---------- Passage for review

Bigger's not always better, but there does seem to be a rather disturbing
trend here that favors style over substance, all the bells and whistles
the mind could conjure, and all the dry ice you could possibly pump
on stage without choking the audience.
The peculiar thing here
is that this obsessive/compulsive tendency towards more is more,
this love affair with eye candy, seems to be much more prevalent
in the field of dance and physical theater than other disciplines.
(The festival divides the shows into art form categories such as
comedy, theatre, visual art, music, opera and dance and physical
theater.) Common traits among theater pieces -- notably two Fringe
First winners for innovative theater, "Achilles" by the Royal Shakespeare
Company and Steven Berkoff's "Messiah" -- include intelligent writing,
well-honed verse and clever plot twists. Visually sparse but intellectually
riveting performances. In fact, "Achilles" featured no players per
se, but only an actor reading a script for 90 minutes, "a narrative
for performance." No gesticulation, no exaggerated facial expressions,
just a vibrant display of vocal range and delivery. Fine/refined
theater.

--------------------

§ Problem to solve
Use the passage on style and substance in festival shows to answer these questions.
1. In which field does the "love affair with eye candy" seem to be much more prevalent?
2. Which two Fringe First winners for innovative theater are named?
3. For how many minutes did an actor read a script in "Achilles"?

---------- Given entries

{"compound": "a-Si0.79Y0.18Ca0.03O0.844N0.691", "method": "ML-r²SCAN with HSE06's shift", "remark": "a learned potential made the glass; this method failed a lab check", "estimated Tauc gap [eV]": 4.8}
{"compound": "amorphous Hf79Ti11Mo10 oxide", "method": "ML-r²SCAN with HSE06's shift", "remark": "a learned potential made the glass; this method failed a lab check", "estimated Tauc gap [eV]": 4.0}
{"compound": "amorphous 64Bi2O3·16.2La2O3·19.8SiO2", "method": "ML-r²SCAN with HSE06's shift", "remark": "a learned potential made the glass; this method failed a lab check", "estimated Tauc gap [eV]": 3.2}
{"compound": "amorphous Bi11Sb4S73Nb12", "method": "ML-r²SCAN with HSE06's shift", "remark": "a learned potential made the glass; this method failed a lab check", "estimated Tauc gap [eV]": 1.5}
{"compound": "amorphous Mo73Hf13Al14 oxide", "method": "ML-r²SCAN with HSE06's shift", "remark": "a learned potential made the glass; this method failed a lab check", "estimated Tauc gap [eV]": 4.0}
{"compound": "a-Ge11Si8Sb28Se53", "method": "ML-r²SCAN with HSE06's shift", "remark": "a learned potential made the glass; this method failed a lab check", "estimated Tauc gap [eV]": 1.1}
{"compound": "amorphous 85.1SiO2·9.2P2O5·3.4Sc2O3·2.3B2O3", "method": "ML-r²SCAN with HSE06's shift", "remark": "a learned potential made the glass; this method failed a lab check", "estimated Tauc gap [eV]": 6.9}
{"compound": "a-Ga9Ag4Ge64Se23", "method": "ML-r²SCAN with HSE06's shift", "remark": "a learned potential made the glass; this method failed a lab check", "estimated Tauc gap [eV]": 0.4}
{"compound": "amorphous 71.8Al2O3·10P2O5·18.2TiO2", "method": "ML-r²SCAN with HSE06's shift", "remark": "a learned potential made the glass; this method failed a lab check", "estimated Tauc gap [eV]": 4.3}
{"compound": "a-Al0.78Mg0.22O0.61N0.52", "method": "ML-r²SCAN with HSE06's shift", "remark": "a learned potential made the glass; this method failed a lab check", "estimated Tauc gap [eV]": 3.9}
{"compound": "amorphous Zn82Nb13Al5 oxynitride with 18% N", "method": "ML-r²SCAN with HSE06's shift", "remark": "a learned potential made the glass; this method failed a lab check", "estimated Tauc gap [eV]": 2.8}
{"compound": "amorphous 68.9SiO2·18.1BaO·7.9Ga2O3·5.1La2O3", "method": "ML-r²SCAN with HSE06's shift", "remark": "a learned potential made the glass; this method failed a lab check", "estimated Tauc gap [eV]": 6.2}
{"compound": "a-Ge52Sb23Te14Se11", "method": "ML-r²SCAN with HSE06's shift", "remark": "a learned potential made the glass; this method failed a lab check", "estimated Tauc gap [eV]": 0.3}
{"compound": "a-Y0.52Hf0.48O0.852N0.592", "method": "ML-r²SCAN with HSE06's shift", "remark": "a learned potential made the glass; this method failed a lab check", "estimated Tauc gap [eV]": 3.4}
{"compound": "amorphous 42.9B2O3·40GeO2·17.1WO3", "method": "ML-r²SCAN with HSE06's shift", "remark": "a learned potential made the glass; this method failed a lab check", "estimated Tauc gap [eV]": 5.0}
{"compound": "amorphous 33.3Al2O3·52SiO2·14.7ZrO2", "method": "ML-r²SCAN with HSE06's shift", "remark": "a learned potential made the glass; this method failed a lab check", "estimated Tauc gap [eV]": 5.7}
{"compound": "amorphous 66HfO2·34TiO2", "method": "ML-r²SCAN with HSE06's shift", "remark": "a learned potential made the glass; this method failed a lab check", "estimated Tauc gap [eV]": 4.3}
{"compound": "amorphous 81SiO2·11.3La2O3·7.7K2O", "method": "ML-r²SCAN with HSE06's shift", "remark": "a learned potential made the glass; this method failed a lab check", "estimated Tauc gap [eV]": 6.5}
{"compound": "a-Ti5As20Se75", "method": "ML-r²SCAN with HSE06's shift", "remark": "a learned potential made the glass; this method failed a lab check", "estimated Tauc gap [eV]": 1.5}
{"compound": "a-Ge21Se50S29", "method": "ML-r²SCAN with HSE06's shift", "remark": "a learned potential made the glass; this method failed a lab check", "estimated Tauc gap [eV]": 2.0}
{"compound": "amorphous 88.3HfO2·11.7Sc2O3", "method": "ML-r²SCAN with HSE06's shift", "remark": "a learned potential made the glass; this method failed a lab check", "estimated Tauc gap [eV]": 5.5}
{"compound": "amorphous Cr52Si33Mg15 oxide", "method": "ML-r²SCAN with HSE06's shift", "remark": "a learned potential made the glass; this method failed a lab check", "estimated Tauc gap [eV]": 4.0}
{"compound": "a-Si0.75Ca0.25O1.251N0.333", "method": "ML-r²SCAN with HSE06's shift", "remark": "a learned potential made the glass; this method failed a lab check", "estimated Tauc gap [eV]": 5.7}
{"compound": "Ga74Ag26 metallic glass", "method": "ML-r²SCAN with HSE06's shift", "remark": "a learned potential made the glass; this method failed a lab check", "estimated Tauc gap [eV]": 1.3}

--------------------

§ Solution to this problem
1. It seems to be much more prevalent in the field of dance and physical theater.
2. The two winners named are "Achilles" by the Royal Shakespeare Company and Steven Berkoff's "Messiah".
3. The actor read a script for 90 minutes.